Her spokesman in D.C. dodged the B.A.R. 's questions on when, if ever, Pelosi had held an event similar to Speier's town hall this week.

In a terse e-mail reply, Drew Hammill wrote that, "The speaker regularly sits down with community leaders for an in-depth and candid discussion about LGBT priorities in Congress."


If Hammill speaks the truth, I'd like to know where and when those sit-downs with Pelosi happened.

While I understand Pelosi has many duties and demands on her time, and she can't be expected to hold regular public meetings with gay constituents, I don't understand why her top staffer in San Francisco has failed to hold a single town hall meeting.
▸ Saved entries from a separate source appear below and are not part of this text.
formula  space group  case  method  remark  result
Ni3Sn2Sb2  Cm  (010) surface, 10.1 Å film  MACE-MPA-0 (machine-learned potential)  -  E_surf 0.83 J m-2
LiAgGa2S4  I-4  Zn_Ag defect, 1 in 4  r²SCAN  -  ΔE_sub 0.73 eV
SrMgCu2Ga2  C2/m  Ca substituting for Mg, 1 in 4  SevenNet-0 (machine-learned potential)  -  ΔE_sub 0.13 eV
Y6GeP2Se3  P-1  V_Se^{0} defect (site 2 of 2), 36-atom cell, from the pure elements  PBEsol  doubtful: it relaxed to a cell whose proportions differ from the given one's by over 8%  defect formation enthalpy ΔHf 4.25 eV
MnPd4Cu4  I4/mmm  (110) surface, 11.1 Å film  HSE06  -  calculated band-gap energy 0.00 eV
tetragonal NaAlH4  -  V_H^{0} defect, 60-atom cell  r²SCAN  -  mean radial displacement of the defect's first coordination shell (positive outward) -0.052 angstrom; largest displacement of a host atom 0.086 angstrom
ordered WS0.5Se1.5  Imm2  I_Se defect (site 2 of 3), 16.7% I  HSE06+D3(BJ)  -  calculated widest gap in the density of states around EF 0.783 eV; calculated HOMO-LUMO energy gap ΔEHL 0.000 eV
Sc2In3AlN6  P31m  -  SCAN  -  median optical excitation energy 6.157 eV
Nb5Mn  P4/mmm  V_Mn^{0} defect, 24-atom cell, Nb-rich  r2SCAN+SOC  doubtful: it includes the strain energy of another functional's geometry  defect formation enthalpy ΔHf 2.31 eV
Gd2GeO5  P21/c  W_Ge defect, 1 in 4  OFR2  doubtful  net magnetic moment of the simulation cell (spin only) 54 Bohr magnetons; largest local magnetic moment (spin contribution) 6.647 Bohr magnetons
Cd2Zn2SSe3  Amm2  Te_Se defect (site 2 of 2), 1 in 12  DD-r2SCANH  -  calculated widest gap in the density of states around EF 2.144 eV; calculated HOMO-LUMO energy gap ΔEHL 2.144 eV
Ba2N2F  C2/c  (010) surface, 8.2 Å film  PBEsol  -  IP 1.39 eV
CoPt9Sn2  P4/mmm  Zn_Sn defect, 1 in 4  PBEsol  not the ground state  mean density of states in a window of roughly ±0.4 eV centred on EF 0.861 states/eV per atom; spin polarisation near the Fermi level -23.94 %; net magnetic moment of the simulation cell (spin only) 7.271 Bohr magnetons; largest local magnetic moment (spin contribution) 2.211 Bohr magnetons
WCr3  Fm-3m  V_Cr^{0} defect (next to 8 Cr), 32-atom cell, W-rich  PBEsol  doubtful  defect formation enthalpy ΔHf 3.41 eV
InGa2N2As  Imm2  (010) surface, 3.6 Å film  vdW-DF3-opt2  -  mean density of states in a window of roughly ±0.2 eV centred on EF 0.108 states/eV per atom
Sc6Te2Se  C2/m  neutral Sc vacancy (next to 2 Se), 27-atom cell  rev-vdW-DF2  -  mean density of states in a window of roughly ±0.4 eV centred on EF 0.925 states/eV per atom
Fr2LiInCl6  Fm-3m  V_Li^{0} defect, 40-atom cell  DD-r2SCANH  -  calculated widest gap in the density of states around EF 4.855 eV; largest local magnetic moment (spin contribution) 0.072 Bohr magnetons
MoN  P3m1  Sb_Mo defect, 1 in 18  r2SCAN+SOC  -  ΔE_sub 4.26 eV
HfZrSn2S8  -  (100)-cut slab, about 12 Å thick, with Te for the outermost S  HISS  -  conduction band minimum below the vacuum level 5.06 eV
CaMn2As2  P-3m1  Bi_As defect, 1 in 12  PBEsol  -  mean density of states in a window of roughly ±0.4 eV centred on EF 0.487 states/eV per atom; net magnetic moment of the simulation cell (spin only) 0.059 Bohr magnetons; largest local magnetic moment (spin contribution) 3.541 Bohr magnetons
Cs8In4SeCl19  I4/mmm  -  TASK  -  largest local magnetic moment (spin contribution) 0.533 Bohr magnetons
Mg3Y2Sc  P4/mmm  (110) surface, 5.2 Å film  r²SCAN  -  mean density of states in a window of roughly ±0.2 eV centred on EF 1.220 states/eV per atom
In5AlAs4Sb2  P3m1  V_In^{0} defect (site 2 of 5), 36-atom cell  r2SCAN+D4  doubtful: the moment doesn't fit the electron count, so bands are partly filled on this k-mesh  net magnetic moment of the simulation cell (spin only) 1.889 Bohr magnetons; largest local magnetic moment (spin contribution) 0.272 Bohr magnetons
HfTe3  P21/m  -  rVV10  -  heat of formation -0.56 eV atom⁻¹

Dan Bernal, who is openly gay and also open about living with AIDS, is Pelosi's longtime district manager, and no gay reporter or activist I have spoken with can recall him organizing any public forums with local gay and PWAs. I would think, given the deep concerns among gays here about the continuing failure of Congress to pass ENDA, repeal DADT and a host of other gay and HIV issues, that Dan Bernal would exert time and effort to publicly engage the community, and regularly too.
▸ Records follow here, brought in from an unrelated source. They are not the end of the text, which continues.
Computed values

compound & space group & system & method & result & experiment \\
\hline
HgCd2S3 & P3m1 & on the lattice of HgZn2S3 & LDA & average electron effective mass 0.07 m0 & - \\
Pb2SnS3 (lead tin sulfide) & P-3m1 & - & PET-OMAD-S (machine-learned potential) & Voigt–Reuss–Hill shear modulus 25.35 GPa; VRH Young's modulus 65.58 GPa; second-order elastic constant C11 86.52 GPa; second-order elastic constant C12 27.68 GPa; second-order elastic constant C13 44.59 GPa; second-order elastic constant C33 68.99 GPa & - \\
L10 CuAu & P4/mmm & - & PBE & formation energy per atom -0.06 eV/atom & formation enthalpy -18 kJ/mol (at 320 K, by liquid tin solution calorimetry) \\
Ga3P2N & P3m1 & - & PBEsol & second-order elastic constant C44 50.01 GPa; Poisson's ratio (Voigt–Reuss–Hill average) 0.273; empirically estimated Vickers hardness 7.963 GPa; longitudinal wave speed cL in a polycrystal 6.051 km/s; polycrystalline transverse sound velocity 3.380 km/s; θD from the mean sound velocity 434.9 K & - \\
First-principles data

When Na3LiH4Se4 (P1, no. 1) is calculated with optB88-vdW (remark: doubtful: it includes the strain energy of another functional's geometry), the energy of mixing from LiHSe and NaHSe in the Cc structure is 5.756 meV/atom. When NaLi3H4Se4 (C2, no. 5) is calculated with r²SCAN+D3(BJ) (remark: doubtful: it includes the strain energy of another functional's geometry), the energy of mixing from LiHSe and NaHSe in the Cc structure is 6.318 meV/atom. We ran r²SCAN+D3(BJ) on NaLiH2Se2 (P1, no. 1) (remark: doubtful: it includes the strain energy of another functional's geometry) and found that its energy of mixing from LiHSe and NaHSe in the Cc structure is -2.618 meV/atom.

I was tipped off yesterday to a very interesting bit of news related to Dan Bernal and how he spends his Thursday evenings. Every Thursday night, he is at Gold's Gym in SoMa leading a spinning class, from 7 to 9 pm. He'll be there tomorrow, spinning for gym patrons, and the following week, the week after that, and as far as I can tell from the gym calendar, every week this year.

If Dan Bernal has so much free time in the evenings that he can make a solid commitment to _weekly_ public gym classes, why can't he also find the time to finally start organizing and holding regular _monthly_ meetings with the local gay and AIDS communities? I'd like to know what his reasons are for never publicly engaging the wide spectrum of local gay and PWA constituents, at town hall meetings.
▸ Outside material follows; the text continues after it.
First-principles data

ωB97X-D3(BJ) run on gas-phase oxidative addition of Si2H6 to Ru(tmm)(CO)2 to give Ru(SiH3)2(tmm)(CO)2, tmm: trimethylenemethane finished: Hirshfeld stockholder charge of the first reactant's ruthenium atom = 0.34 e, length of the reacting Si–Si bond in the second reactant = 2.33 Å, Si-Si Mayer bond order (reacting bond, second reactant) = 0.95, Hirshfeld atomic charge of Si at the reaction center in reactant 2 = 0.2 e
ωB97X-D3(BJ) run on the reactant complex of the gas-phase reaction WCl5 + cyclo[CH2SiH2CH2SiH2] → W(CH2SiH2CH2SiH2Cl)Cl4, doublet; second reactant: a molecular model of a carbosilane ring of two Si; surface modeled: a low-k organosilicate finished: entropy relative to the separated reactants at 298 K and 1 bar = -169.4 J/(mol K), r(W–Si) for the extra bond linking the two reactants = 3.24 Å, W–Si Mayer BO (additional inter-reactant bond) = 0.17, r(W–H) for the extra bond linking the two reactants = 1.94 Å, W–H Mayer BO (additional inter-reactant bond) = 0.30, q_Hirshfeld (first reactant fragment) = -0.10 e
B3LYP-D4/C-PCM run on second transition state in the aqueous oxidation of the Ge-Si bond of GeH3-SiH3 (a cluster model of SiGe) by H2O2, 3 further explicit waters, etchant at 1 mol/L, multistep oxidation; at this point: Ge-O forms, Ge-Si breaks, O-O breaks and H transfer finished: length of the Ge–Si bond to the leaving group = 2.505 Å, magnitude of the imaginary wavenumber = 534 cm^-1, incipient Ge–O bond length = 2.630 Å, forming bond–leaving group bond angle = 41 deg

As important, it's time to start demanding that our Gay Inc leaders, who are pretty lousy themselves in the public forums' department, put some pressure on Dan Bernal to do less weekly spinning, and devote some time to speak and listen to the San Francisco gay community.

(Hat tip: J.B.)

2 comments:

Steve G said...

If you're implying that Dan Bernal avoids the community, you're wrong. At the training I attended for No on 8, he was there in an official capacity, and I approached him after the training. The particular subject I wanted to talk about was setting up a mechanism for victims of identity theft to get new social security numbers, he listened, he gave me his card, and he asked me to contact him when we weren't bogged down fighting prop 8. I thought he was very responsive, and welcomed the fact that he was prioritizing fighting prop 8 over other issues at the time. Just my $0.02.

Unknown said...

steve,

i'm glad that you received good services and communications with dan, two years ago. and i'm happy he was involved in the no on 8 fight.

however, dan has been derelict in setting up regular open-to-all gay community forums.

if he has time for weekly gym classes, he should also have time for ongoing public discussions with SF's local gay community.